Reprocessing Bad Batches

By Rick Da Tech


Beginners and Experts alike will sometimes take shortcuts that result in bad batches, like skipping the test batch, or not checking their oil for water. When we make a bad batch we want to fix it. After all, we have invested time and money in this oil and want to get it back in the form of biodiesel. There are cures that let you salvage the oil and sometimes even the methanol. To look at those cures we need to look at each of the three types of bad batches individually, the Soapy Mess, Barely Biodiesel, and Almost ASTM.

Almost ASTM is the most common form of bad batch. You can follow the instructions exactly to a tee and still make a batch of Almost ASTM. Almost ASTM is a batch that almost meets ASTM specifications for free and total glycerin. It will often have small droplets of oil in the 3/27 test. Most of us go ahead and use this fuel anyway. We did for years before we had the 3/27 test without any problems.

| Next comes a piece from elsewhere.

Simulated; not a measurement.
{"material": "W(110) on B-ended Mo₂B(001) (CuAl₂ structure)", "family": "metal films on borides", "design": {"metal": "W(110)", "substrate": "Mo2B(001):B"}, "interface": "W(110) on B-ended Mo₂B(001) (CuAl₂ structure)", "metal_structure": "bcc", "model": "A clean film on a clean face, at 0 K. It is strained to a common cell with at least six of its atoms to a layer, and never to a smaller one or a multiple of that, even where the two lattices match, so it usually meets the face at many different sites. The work of adhesion is the work to part them, or twice the metal's surface energy if that is less. The contact angle follows from it by the Young–Dupré equation.", "method": "r²SCAN+rVV10 with PAW at 450 eV, in the DFT code. The learned potential PET-MAD searched for the face's reconstruction and the film's placing, and DFT relaxed the lowest that it found, with the ceramic's lower half held and the film's outer layers rigid. There is no dipole correction. Each material's crystal and surface energy, and an insulator's band edges, were calculated once beforehand, and aren't among this design's timed runs.", "check_against_measurements": {"summary": "The work of adhesion was compared with published wetting, mostly read at second hand (Samsonov 1973, Passerone 2006 and 2007, and others). Nearly all is of liquid drops, whose works were divided by 0.78, the median ratio of the liquids' measured tensions to the calculated surface energies. On 18 pairs, changes were 1.21 J/m² off, against 1.36 for predicting none. All 18 were calculated to wet fully, though 13 were measured at over 90°, perhaps on oxidised faces. Each value is then twice the metal's surface energy, whatever the substrate. With one disputed pair, Cu on TiB₂, the method is no better than predicting no change. The height is unchecked. Those pairs are all on TiB₂, ZrB₂ and HfB₂, so the other borides are unchecked, as are films of Sb, Bi and compounds.", "properties": {"work of adhesion": {"bar": "missed, with an error in a change of 1.21 J/m² where at most 0.45 was allowed, and 55% of signs right where 80% were needed", "least_change_taken_as_resolved": "1.3 J/m²"}}}, "warnings": ["This face's ending names its highest atoms, or an ionic crystal's highest cation, which needn't make up its whole outer plane."], "work_of_adhesion_J_per_m2": 5.64, "work_to_part_J_per_m2": 5.64, "work_to_part_before_sides_relax_J_per_m2": 6.05, "work_to_part_by_PET_MAD_J_per_m2": 5.08, "contact_angle_degrees": 64, "metal_surface_energy_J_per_m2": 3.91, "ceramic_surface_energy_mean_of_both_faces_J_per_m2": 3.36, "first_layer_above_highest_ceramic_atom_angstrom": 1.5, "first_layer_to_nearest_ceramic_atom": {"W–Mo": {"least_angstrom": 2.74, "mean_angstrom": 2.87}, "W–B": {"least_angstrom": 2.07, "mean_angstrom": 2.29}}, "in_the_top_angstrom_of_a_cell_of_the_bare_face": "2 B and 4 Mo", "area_angstrom2": 61.2, "film_principal_strains": [0.01, -0.0478], "angle_as_laid_between_film_shortest_in_plane_bond_and_face_shortest_repeat_degrees": 26.6, "k_mesh": [3, 3, 1], "crystals": ["Mo₂B is indexed in I4/mcm, with a = 5.530 Å, c = 4.740 Å, as DFT relaxed it. It started from the Crystallography Open Database's entry 1511240, which PET-MAD relaxed first."], "structure_relaxed_by_PET_MAD": {"cell_angstrom": [[5.53, 5.53, 0.0], [-5.53, 5.53, 0.0], [0.0, 0.0, 27.374]], "elements": ["Mo", "Mo", "Mo", "Mo", "Mo", "Mo", "Mo", "Mo", "B", "B", "B", "B", "Mo", "Mo", "Mo", "Mo", "Mo", "Mo", "Mo", "Mo", "B", "B", "B", "B", "Mo", "Mo", "Mo", "Mo", "Mo", "Mo", "Mo", "Mo", "B", "B", "B", "B", "Mo", "Mo", "Mo", "Mo", "Mo", "Mo", "Mo", "Mo", "B", "B", "B", "B", "W", "W", "W", "W", "W", "W", "W", "W", "W", "W", "W", "W", "W", "W", "W", "W", "W", "W", "W", "W", "W", "W", "W", "W", "W", "W", "W", "W", "W", "W", "W", "W", "W", "W", "W", "W"], "positions_angstrom": [[-1.894, 6.528, 5.507], [3.636, 6.528, 5.507], [0.992, 1.898, 5.504], [0.992, 7.428, 5.504], [1.894, 4.54, 5.502], [-3.636, 4.54, 5.502], [-0.991, 9.163, 5.5], [-0.991, 3.633, 5.5], [2.765, 2.768, 6.698], [-2.765, 2.768, 6.698], [-0.0, 11.059, 6.406], [-0.0, 5.529, 6.406], [0.936, 3.733, 7.783], [0.936, 9.263, 7.783], [3.732, 4.594, 7.783], [-1.798, 4.594, 7.783], [-0.935, 7.329, 7.784], [-0.935, 1.799, 7.784], [-3.731, 6.465, 7.784], [1.799, 6.465, 7.784], [2.765, 2.765, 8.983], [-2.765, 2.765, 8.983], [0.0, 0.0, 8.982], [-0.0, 5.53, 8.982], [-1.838, 6.452, 10.19], [3.685, 6.491, 10.186], [0.949, 1.858, 10.178], [0.932, 7.363, 10.201], [1.836, 4.608, 10.193], [-3.686, 4.568, 10.186], [-0.949, 9.205, 10.176], [-0.933, 3.699, 10.201], [0.002, -0.001, 11.275], [0.0, 5.529, 11.462], [2.766, 2.765, 11.398], [-2.764, 2.765, 11.484], [0.959, 3.699, 12.561], [0.884, 9.184, 12.621], [3.7, 4.591, 12.561], [-1.862, 4.628, 12.544], [-0.961, 7.361, 12.56], [-0.886, 1.879, 12.623], [-3.696, 6.47, 12.564], [1.865, 6.431, 12.54], [2.767, 2.766, 13.571], [-2.77, 2.763, 13.338], [-0.0, 0.002, 12.967], [0.0, 5.532, 13.345], [4.914, 9.78, 15.07], [3.591, 7.287, 15.144], [7.914, 10.366, 15.016], [3.15, 11.76, 15.017], [1.943, 9.314, 15.143], [6.152, 12.349, 15.065], [6.708, 7.943, 15.124], [0.002, 11.063, 15.03], [4.354, 14.183, 15.124], [6.441, 10.137, 17.342], [5.212, 7.665, 17.388], [3.98, 5.215, 17.37], [4.622, 11.991, 17.342], [3.39, 9.537, 17.386], [2.141, 7.063, 17.385], [2.766, 13.829, 17.374], [1.552, 11.384, 17.37], [0.319, 8.933, 17.387], [4.916, 9.837, 19.639], [3.687, 7.379, 19.639], [7.988, 10.451, 19.639], [3.072, 11.68, 19.639], [1.844, 9.222, 19.639], [6.145, 12.295, 19.639], [6.759, 7.993, 19.639], [0.0, 11.066, 19.639], [4.301, 14.138, 19.639], [6.452, 10.144, 21.874], [5.223, 7.686, 21.874], [3.994, 5.228, 21.874], [4.609, 11.987, 21.874], [3.38, 9.53, 21.874], [2.151, 7.072, 21.874], [2.765, 13.831, 21.874], [1.536, 11.373, 21.874], [0.307, 8.915, 21.874]]}, "structure_relaxed_by_DFT": {"cell_angstrom": [[5.53, 5.53, 0.0], [-5.53, 5.53, 0.0], [0.0, 0.0, 27.374]], "elements": ["Mo", "Mo", "Mo", "Mo", "Mo", "Mo", "Mo", "Mo", "B", "B", "B", "B", "Mo", "Mo", "Mo", "Mo", "Mo", "Mo", "Mo", "Mo", "B", "B", "B", "B", "Mo", "Mo", "Mo", "Mo", "Mo", "Mo", "Mo", "Mo", "B", "B", "B", "B", "Mo", "Mo", "Mo", "Mo", "Mo", "Mo", "Mo", "Mo", "B", "B", "B", "B", "W", "W", "W", "W", "W", "W", "W", "W", "W", "W", "W", "W", "W", "W", "W", "W", "W", "W", "W", "W", "W", "W", "W", "W", "W", "W", "W", "W", "W", "W", "W", "W", "W", "W", "W", "W"], "positions_angstrom": [[-1.894, 6.528, 5.507], [3.636, 6.528, 5.507], [0.992, 1.898, 5.504], [0.992, 7.428, 5.504], [1.894, 4.54, 5.502], [-3.636, 4.54, 5.502], [-0.991, 9.163, 5.5], [-0.991, 3.633, 5.5], [2.765, 2.768, 6.698], [-2.765, 2.768, 6.698], [-0.0, 11.059, 6.406], [-0.0, 5.529, 6.406], [0.936, 3.733, 7.783], [0.936, 9.263, 7.783], [3.732, 4.594, 7.783], [-1.798, 4.594, 7.783], [-0.935, 7.329, 7.784], [-0.935, 1.799, 7.784], [-3.731, 6.465, 7.784], [1.799, 6.465, 7.784], [2.765, 2.765, 8.983], [-2.765, 2.765, 8.983], [0.0, 0.0, 8.982], [0.0, 5.53, 8.982], [-1.824, 6.45, 10.176], [3.7, 6.499, 10.168], [0.952, 1.836, 10.156], [0.939, 7.354, 10.181], [1.825, 4.61, 10.176], [-3.7, 4.561, 10.169], [-0.952, 9.224, 10.156], [-0.938, 3.707, 10.181], [0.0, -0.0, 11.251], [-0.0, 5.53, 11.445], [2.765, 2.765, 11.334], [-2.765, 2.766, 11.443], [0.965, 3.691, 12.542], [0.893, 9.19, 12.582], [3.699, 4.579, 12.556], [-1.858, 4.616, 12.532], [-0.964, 7.37, 12.542], [-0.893, 1.871, 12.581], [-3.698, 6.482, 12.557], [1.859, 6.443, 12.528], [2.766, 2.766, 13.588], [-2.766, 2.764, 13.308], [0.0, 0.001, 12.958], [0.001, 5.531, 13.361], [4.91, 9.784, 15.09], [3.61, 7.304, 15.118], [7.911, 10.379, 15.018], [3.152, 11.747, 15.018], [1.924, 9.294, 15.118], [6.155, 12.343, 15.087], [6.719, 7.947, 15.141], [0.001, 11.063, 15.032], [4.344, 14.179, 15.141], [6.447, 10.139, 17.339], [5.218, 7.666, 17.371], [3.979, 5.224, 17.352], [4.617, 11.988, 17.339], [3.389, 9.533, 17.363], [2.145, 7.064, 17.362], [2.767, 13.828, 17.361], [1.554, 11.373, 17.353], [0.315, 8.93, 17.37], [4.917, 9.835, 19.625], [3.688, 7.377, 19.625], [7.99, 10.449, 19.625], [3.074, 11.678, 19.625], [1.845, 9.22, 19.625], [6.146, 12.292, 19.625], [6.761, 7.991, 19.625], [0.002, 11.064, 19.625], [4.303, 14.136, 19.625], [6.454, 10.142, 21.861], [5.225, 7.684, 21.861], [3.996, 5.226, 21.861], [4.61, 11.985, 21.861], [3.381, 9.527, 21.861], [2.152, 7.07, 21.861], [2.767, 13.829, 21.861], [1.538, 11.371, 21.861], [0.309, 8.913, 21.861]]}, "notes_on_the_results": {"warnings": ["The ceramic's highest atom, from which the height is taken, is one B that stands 0.36 Å higher than the top of the bare face. It needn't have risen alone."]}, "run_times": ["search of a film's placings with PET-MAD (84 atoms): 57 s on 16 vCPUs (AMD EPYC).", "r²SCAN+rVV10 relaxation of a slab, 5 runs (36 to 84 atoms): 69 to 186 s each on 16 vCPUs (AMD EPYC, Intel Xeon)."]}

Note, if you sell your biodiesel, you are required by law to meet the full ASTM specifications. If you do not sell your biodiesel, then you can make it to whatever standard you feel is proper for you. The ASTM standards are not set in stone; they were developed by a committee of industry experts. There has been no scientific testing proving that a specific level of conversion is required for any specific engine. It is possible to reprocess, just be warned that test batches do not accurately predict the results of the full size batch. You can reprocess a test batch, have it turn out perfect, and still end up with a reactor full of jello rather than biodiesel. After Draining the Glycerin and before any water is added or any washing (dry or wet) you can reprocess. Dissolve 1 gram of NaOH into 35ml of methanol for each liter of oil. Mix for an hour and test using the 3/27 test. You may not have any glycerin to fall out after processing. It will come out in the wash. If you waited until after you washed to decide you need to reprocess, then your best bet will be blending, described later in this article.

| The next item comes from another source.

0.9176, 0.8975], ["O", 0.2764, 0.0253, 0.8349], ["Sc", 0.8823, 0.9493, 0.8682], ["O", 0.1213, 0.6524, 0.8485], ["O", 0.5254, 0.5189, 0.6608], ["O", 0.5283, 0.9521, 0.8542], ["O", 0.4911, 0.6183, 0.7184], ["O", 0.4088, 0.8485, 0.7221], ["Zr", 0.4836, 0.7416, 0.7506], ["Sc", 0.7838, 0.6782, 0.8161], ["O", 0.3719, 0.3527, 0.8461], ["O", 0.4846, 0.4949, 0.9612], ["O", 0.157, 0.8324, 0.6637], ["Zr", 0.9615, 0.666, 0.7488], ["O", 0.4578, 0.8776, 0.786], ["Sc", 0.8215, 0.9564, 0.9374], ["Zr", 0.3471, 0.8565, 0.935], ["O", 0.3544, 0.3325, 0.783], ["O", 0.174, 0.4231, 0.9014], ["O", 0.9961, 0.4993, 0.6658], ["O", 0.9553, 0.8646, 0.9023], ["Zr", 0.0281, 0.4546, 0.8702], ["O", 0.838, 0.6844, 0.6643], ["Sc", 0.1217, 0.9304, 0.8019], ["Zr", 0.7887, 0.3507, 0.8004], ["Sc", 0.2453, 0.1822, 0.7499], ["O", 0.0251, 0.038, 0.7217], ["O", 0.8095, 0.4966, 0.721], ["Zr", 0.3618, 0.4592, 0.6908], ["O", 0.977, 0.4637, 0.9616], ["O", 0.3159, 0.1837, 0.9001], ["O", 0.6619, 0.8547, 0.6646], ["Sc", 0.4246, 0.221, 0.8117], ["O", 0.4908, 0.9987, 0.9641], ["O", 0.1136, 0.3642, 0.842], ["O", 0.492, 0.3787, 0.7086], ["O", 0.6679, 0.3253, 0.9633], ["Sc", 0.008, 0.2945, 0.934], ["O", 0.9399, 0.2728, 0.721], ["O", 0.2097, 0.3319, 0.7234], ["O", 0.8353, 0.6466, 0.9619], ["O", 0.1832, 0.3584, 0.9619], ["O", 0.9166, 0.8081, 0.7791], ["Sc", 0.3597, 0.5358, 0.9344], ["O", 0.3213, 0.6468, 0.6666], ["Sc", 0.7006, 0.1604, 0.873], ["O", 0.7962, 0.0218, 0.7884], ["O", 0.3325, 0.6768, 0.963], ["Sc", 0.4572, 0.0408, 0.7538], ["Sc", 0.2119, 0.7261, 0.6968], ["O", 0.107, 0.8136, 0.7206], ["Sc", 0.3844, 0.0346, 0.8707], ["O", 0.5908, 0.2026, 0.7875], ["Sc", 0.4266, 0.5124, 0.8072], ["Sc", 0.6166, 0.9708, 0.6939], ["Zr", 0.02, 0.7495, 0.8746], ["Sc", 0.261, 0.7041, 0.8079], ["O", 0.5138, 0.0704, 0.9085], ["O", 0.6003, 0.482, 0.8191], ["O", 0.6039, 0.7201, 0.7865], ["Zr", 0.8303, 0.4943, 0.9358], ["O", 0.1745, 0.3353, 0.6628], ["O", 0.0671, 0.1082, 0.8474], ["O", 0.8329, 0.7514, 0.7237], ["O", 0.7023, 0.7962, 0.8437], ["O", 0.6732, 0.3424, 0.6644], ["O", 0.4989, 0.5568, 0.8924], ["Sc", 0.6889, 0.5705, 0.6988], ["Sc", 0.1408, 0.0187, 0.9277], ["O", 0.9849, 0.5823, 0.9028], ["O", 0.0034, 0.0186, 0.6622], ["Sc", 0.101, 0.4127, 0.7491], ["O", 0.8449, 0.5441, 0.7887], ["O", 0.321, 0.147, 0.9613], ["Zr", 0.9814, 0.1794, 0.8134], ["O", 0.2958, 0.5753, 0.7772], ["O", 0.22, 0.8894, 0.9007], ["O", 0.5531, 0.2344, 0.8547], ["O", 0.8699, 0.2959, 0.9015], ["Sc", 0.4971, 0.2209, 0.9329], ["O", 0.0647, 0.0982, 0.7815], ["Sc", 0.8427, 0.3555, 0.6952], ["O", 0.6644, 0.8272, 0.9631], ["O", 0.4934, 0.017, 0.6638], ["O", 0.62, 0.1501, 0.7168], ["Sc", 0.0003, 0.8633, 0.6899]]}, "definitions": "The barrier for holes is the channel's valence edge less the insulator's, and that for electrons is the insulator's conduction edge less the channel's. By our own rule, the glass's valence edge passes over one filled level for every 20 anions, which in oxides usually puts it 0.2 to 0.7 eV under the highest, and with nitrogen can put it further. Its conduction edge passes over up to as many empty levels that are spread over fewer than ten atoms.", "run_times": ["r²SCAN and HSE06 on the channel's crystal (8 atoms): 8 s on 16 vCPUs (Intel Xeon).", "melt, quench and vibrations of the glass with PET-MAD, 6 runs (108 atoms): 1,836 to 2,384 s each on 4 vCPUs (AMD EPYC).", "r²SCAN relaxation of the glass in the DFT code, 6 runs (108 atoms): 117 to 609 s each on 16 vCPUs (AMD EPYC, Intel Xeon).", "levels of the glass in the DFT code, once with HSE06 and twice with dielectric-dependent PBE0, 6 runs (108 atoms): 247 to 283 s each on 16 vCPUs (AMD EPYC).", "melt and quench of the insulator on the channel with PET-MAD, 10 runs (280 atoms): 888 to 2,321 s each on 16 vCPUs (AMD EPYC, Intel Xeon).", "r²SCAN relaxation of the stack in the DFT code, 10 runs (376 atoms): 186 to 505 s each on 16 vCPUs (AMD EPYC, Intel Xeon)."]}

Barely Biodiesel is a low conversion biodiesel. It will have a good glycerin separation, but will badly fail the 3/27 test. Sometimes it will have some soap blobs floating in the biodiesel. If you had made a test batch before continuing with the larger batch, the low conversion would have become apparent. It is biodiesel as the early adaptors made it, low conversion, simple, and used in very robust diesel engines, often as unwashed biodiesel. You may want to take a lesson from commercial producers and blend in the bad biodiesel with a lot of good biodiesel. Large Scale biodiesel producers will bring in a large tanker of oil, process a batch, and test it for conversion. The first batch may not meet their in house standards for conversion. Pass or fail, they will still pump the finished batch into the finished biodiesel tanker. They will adjust the recipe on the next batch to meet their conversion standards. Even if they have several bad batches in the beginning, by the time they have processed the whole tanker of oil, the finished biodiesel will meet conversion standards.

The soapy mess is the worse case, with little or no biodiesel made. The glycerin does not separate and fall out to the bottom. The methanol usually soaks up trash that makes it dark and floats to the top of the batch. The catalyst is consumed making soap, so you have lots of soap. The oil could be liquid, or it could be a gel depending on which type of lye you used, how much lye you used and how much methanol you used. It is most often caused by very wet oil. Sometimes it is caused by oil contaminated with detergents or other unidentified junk. Normally a test batch will show a problem before the large batch is started. The methanol can be decanted off, but it can not be used without further distillation. If you are recovering methanol from the glycerin layer, you can save most of the methanol by decanting it off the batch and adding it to a batch of glycerin about to be distilled. To salvage the oil, wash out the soap. There is a lot of soap it normally takes a long time to wash it out. I like to throw it in a drum, top it off with water, add a few cups of table salt, and let it sit for several weeks. If you used NaOH, the mix will usually form three layers. The bottom will be salty water, the top will be good clean WVO, the middle will be soap. Once the WVO is washed and dried, it can be reprocessed like it was fresh WVO just collected.